Key Points
- Bitcoin ETF volumes continue to rise despite recent BTC price volatility.
- Increased interest in Bitcoin NFTs has resulted in growth in overall activity on the Bitcoin network.
Bitcoin [BTC] has faced substantial volatility in recent days, leading to speculation among investors. Despite this, Exchange Traded Fund (ETF) volumes suggest growing interest in Bitcoin.
Record-Breaking ETF Volumes
ETF analyst Eric Balchunas reported that the ten Bitcoin ETFs collectively reached a record-breaking $10 billion in trading volume, surpassing the previous record set just last week. ETFs such as IBIT, FBTC, BITB, and ARKB all experienced record-breaking trading days. The short Bitcoin ETF, BITI, also outperformed its previous record by a significant margin.
Balchunas expects even more activity when 2x and -2x spot BTC ETFs are launched, anticipating a large influx of traders towards these offerings. Interestingly, even BITO and BITX broke their respective records, demonstrating the unexpected positive impact of the spot craze on futures ETFs.
Bitcoin’s Price Volatility
Despite the rising ETF volumes, the recent volatility of BTC could still negatively affect sentiment around the cryptocurrency. Over the last week, the price of BTC fluctuated from $69,000 to $61,333 before recovering.
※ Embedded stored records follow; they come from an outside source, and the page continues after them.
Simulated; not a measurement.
{"formula": "YNb(PO4)2(SO4)", "space_group": "Cc", "property": "refractive index and optical absorption", "method": {"name": "r²SCAN by independent particles, moved to HSE06's gap, without excitons, local fields, phonons or spin–orbit coupling", "program": "dft", "known_error": "In our tests on 54 crystals with direct gaps over 1.2 eV, it missed the refractive index measured below the gap by 3% on average, while Abbe numbers were about a quarter too high, and absorption near the edge was often only half the measured."}, "notes": ["The onsets share the error of HSE06's gap. In our tests on 35 oxides of early transition metals to which it gave over 4 eV, HSE06's gap was always wider than the measured one, mostly an edge of absorption, by 1.0 eV on average.", "Coordinates of k are in the reciprocal axes of the conventional cell.", "The remaining notes are on the crystal's structure and ground state.", "The gap in r²SCAN is typically 20 to 30% too narrow, by our tests."], "values": {"refractive_index_at_long_wavelengths": 1.69, "electronic_permittivity": 2.86, "refractive_index_at_589_nm": 1.73, "refractive_index_at_589_nm_by_polarisation": {"along b": 1.71, "at 3° from c": 1.72, "nearly perpendicular to the bc plane": 1.76}, "birefringence_at_long_wavelengths": 0.034, "birefringence_at_589_nm": 0.042, "abbe_number": 25, "onset_of_direct_absorption_at_1_per_μm_eV": 4.31, "onset_above_band_gap_eV": 0.28, "onset_of_direct_absorption_at_10_per_μm_eV": 4.49, "direct_absorption_at_589_nm_per_μm": 0, "efficiency_of_an_ideal_solar_cell_0.5_μm_thick_by_direct_absorption_percent": 0.0}, "structure": {"cell": {"a": 15.516, "b": 8.941, "c": 9.257, "beta": 124.94}, "sites": [["Y", "4a", -0.0037, 0.2493, -0.0095], ["Nb", "4a", 0.217, 0.2614, 0.6495], ["P", "4a", 0.1259, 0.4718, 0.8345], ["P", "4a", 0.4655, 0.3673, 0.8286], ["S", "4a", 0.2442, 0.0814, 0.3399], ["O", "4a", 0.0509, 0.4373, 0.1764], ["O", "4a", 0.0769, 0.3584, 0.8848], ["O", "4a", 0.0673, 0.2112, 0.4883], ["O", "4a", 0.1588, 0.1605, 0.1888], ["O", "4a", 0.2013, 0.4218, 0.4962], ["O", "4a", 0.2013, 0.3873, 0.798], ["O", "4a", 0.2312, 0.0834, 0.8046], ["O", "4a", 0.2432, 0.106, 0.498], ["O", "4a", 0.3437, 0.1262, 0.3714], ["O", "4a", 0.3686, 0.2798, 0.8005], ["O", "4a", 0.4606, 0.4735, 0.3739], ["O", "4a", 0.4617, 0.3515, 0.6648]], "relaxed_in": "r²SCAN", "starting_structure": "a calculated one from the Materials Project"}, "ground_state": {"method": "r²SCAN", "program": "dft", "energy_above_hull_meV_per_atom": 42, "magnetic_order": "none"}, "notes_on_the_results": {"notes": ["Every transition is moved up by 1.08 eV, which makes the least direct gap 4.04 eV, as in HSE06. That is also its band gap.", "The transition across r²SCAN's least direct gap, at the zone-boundary point k = (1, 0, 0), is weak: its Kane energy 2|p|²/m is 0.04 eV, as a mean over polarisations. The first transition at that point whose mean Kane energy is 1 eV or more lies 2.65 eV higher.", "Some polarisation reaches 1 per μm at 4.06 eV, and at 4.35 eV all of them do, a spread of 0.28 eV. The first polarisation lies at 8° from c and the last at 17° from c, 25° apart. In between, the strongest absorption falls back to 0.76 per μm, at 4.28 eV.", "Up to 11 eV, the mean ε₂, smoothed by 0.1 eV, has peaks of 2.5 at 5.2 eV, 1.3 at 6.7 eV and 2.0 at 9.8 eV."]}, "run_times": {"this_property": ["HSE06 single point with band energies (34 atoms, 3×3×3 k-mesh, bands at 6 k-points): 55 s on 32 vCPUs (AMD EPYC).", "r²SCAN single point with independent-particle optics (34 atoms, 36 k-points, 241 bands, k·p interpolation between the k-points): 37 s on 16 vCPUs (AMD EPYC).", "r²SCAN single point with independent-particle optics (34 atoms, 36 k-points, 1 k-point for the optics, 76 empty bands): 27 s on 16 vCPUs (AMD EPYC).", "Together these used 46 vCPU-minutes."]}}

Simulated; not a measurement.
{"formula": "VN", "space_group": "P-6m2", "property": "Bader charges", "method": {"name": "r²SCAN, with Bader's analysis of the density", "program": "our DFT code", "known_error": "In our tests on over 100 crystals, our DFT code's and VASP's mean charges of an element differed by 0.01 e in the median, and by about 0.3 e at most, in perchlorates, where our DFT code's match a calculation with all the electrons."}, "notes": ["A Bader charge is not an oxidation state: in a salt it's usually smaller, and in an alloy it also counts how the atoms share the space.", "Our own script averages the atoms' charges, and gives any maximum of the density on a bond between two like atoms of a non-metal or metalloid to those atoms.", "Electrons between the atoms, as in an electride, count as an atom's unless the density has a maximum there."], "values": {"mean_charges_e": {"V": 1.49, "N": -1.49}, "mean_basin_volumes_Å3": {"V": 7.8, "N": 9.1}}, "structure": {"cell": {"a": 2.727, "c": 2.634}, "sites": [["V", "1a", 0, 0, 0], ["N", "1d", "1/3", "2/3", 0.5]], "relaxed_in": "r²SCAN", "starting_structure": "a calculated one from the Materials Project"}, "ground_state": {"method": "r²SCAN", "program": "our DFT code", "energy_above_hull_meV_per_atom": 0, "magnetic_order": "none"}, "run_times": {"this_property": ["Our DFT code, r²SCAN single point with Bader charges (2 atoms, 14,400 k-points): 7 s on 4 vCPUs (AMD EPYC)."]}}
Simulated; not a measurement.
{"formula": "K2CoI4", "space_group": "P2_1/m", "property": "magnetic ground state among collinear orders", "method": {"name": "r²SCAN+U+rVV10 (U = 2.3 eV on Co)", "program": "dft", "known_error": "On oxides and halides with a U in our tests, it told rightly whether a magnet has a net moment or is an antiferromagnet in 158 of 184, missed measured ordered moments by 0.3 μB on average, and gave an order to 10 of 11 that really have none. Its competing phases and elements may have used any of our builds. Put on one zero, their energies agreed within 0.13 meV per atom in nine of ten, but about one magnetic run in fifty ended in another state."}, "notes": ["The moments are spins alone, and a site's is that within a sphere whose radius is about 0.4 of its atom's shortest bond.", "A label such as I1 counts that element's sites, in the structure's order.", "The values with spin–orbit coupling rest on a further run, with no atom moved and the spins started along c. All the others leave it out.", "In our tests on five chlorides and bromides, the gap in r²SCAN with a U was up to 1.5 eV too narrow.", "With spin–orbit coupling a gap in r²SCAN+U+rVV10 is usually too narrow, so it needn't be nearer the real one than the gap without."], "caution": "Some of these results are doubtful; see the notes after them.", "structure": {"cell": {"a": 7.754, "b": 7.987, "c": 9.463, "beta": 108.01}, "sites": [["K", "2e", 0.2246, 0.25, 0.0544], ["K", "2e", 0.2591, 0.25, 0.5669], ["Co", "2e", 0.7804, 0.25, 0.1994], ["I", "2e", 0.5863, 0.25, 0.3808], ["I", "2e", 0.5963, 0.25, 0.9171], ["I", "4f", -0.0031, 0.0036, 0.7413]], "relaxed_in": "r²SCAN+U+rVV10 (U = 2.3 eV on Co)", "starting_structure": "a calculated one from the Materials Project"}, "values": {"magnetic_order": "antiferromagnetic", "kind_of_order_is_decided_in_this_method": true, "net_moment_μB_per_formula_unit": 0.0, "site_moments_μB": {"Co": [2.58, -2.58], "I1": [0.03, -0.03], "I2": [0.03, -0.03], "I3": [0.04, -0.04]}, "with_spin_orbit": {"sizes_of_spin_moments_μB": {"Co": 2.58}}, "without_it_on_the_same_k_points": {"sizes_of_spin_moments_μB": {"Co": 2.58}}, "list_of_orders": [{"order": "the ground state's order (spins opposed in half of the Co–Co pairs at 6.24 Å, half at 6.92 Å and half at 7.05 Å)", "energy_meV_per_magnetic_atom": -2.2}, {"order": "spins opposed in none of the Co–Co pairs at 6.24 Å, all at 6.92 Å and all at 7.05 Å", "energy_meV_per_magnetic_atom": -1.0}, {"order": "spins opposed in all of the Co–Co pairs at 6.24 Å, all at 6.92 Å and all at 7.05 Å", "energy_meV_per_magnetic_atom": -0.9}, {"order": "spins opposed in none of the Co–Co pairs at 6.24 Å, none at 6.92 Å and all at 7.05 Å", "energy_meV_per_magnetic_atom": -0.8}, {"order": "parallel spins", "energy_meV_per_magnetic_atom": 0}]}, "ground_state": {"method": "r²SCAN+U+rVV10", "program": "dft", "energy_above_hull_meV_per_atom": 0}, "notes_on_the_results": {"notes": ["By their coarse meshes of k-points, the list's energies can be several meV off.", "Spins are opposed in half of the Co–Co pairs at 6.24 Å and in half at 6.92 Å. The spins form alternating (110) layers, 5.4 Å apart. With its spins parallel, the net moment is 3.00 μB per formula unit, which counts the spin outside the spheres too.", "This is the lowest state found from ten collinear starts. The list's distances and energies, per Co, are from rougher runs with fewer k-points, on the structure relaxed from parallel spins. With the full k-points, and relaxed only where that promised a gain, this state lies 2.2 meV per Co below parallel spins. Relaxing this order promised next to no gain, so its structure is the one to which the parallel start relaxed. The list leaves out further states, from −0.7 up.", "The electrons with a U may settle in several states, and this is the lowest that a search found in this cell.", "The ground state's band edges weren't searched for again with spin–orbit coupling, so its gap with that may be too wide."]}}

At the time of writing, BTC was trading at $67,074.51.
These large price swings could negatively affect the perception of BTC, especially among new traders. Additionally, on March 4th, liquidations totalling $249.24 million affected 90,403 traders, with BTC accounting for $75.96 million of the total liquidation amount.
The liquidations caused by these sudden price movements could dampen the bullish sentiment exhibited by traders and potentially lead to reduced liquidity in the markets.
In terms of its overall ecosystem, Bitcoin is performing relatively well. Data from Santiment showed that daily activity on the Bitcoin network has grown, largely due to the recent surge in interest in Bitcoin NFTs.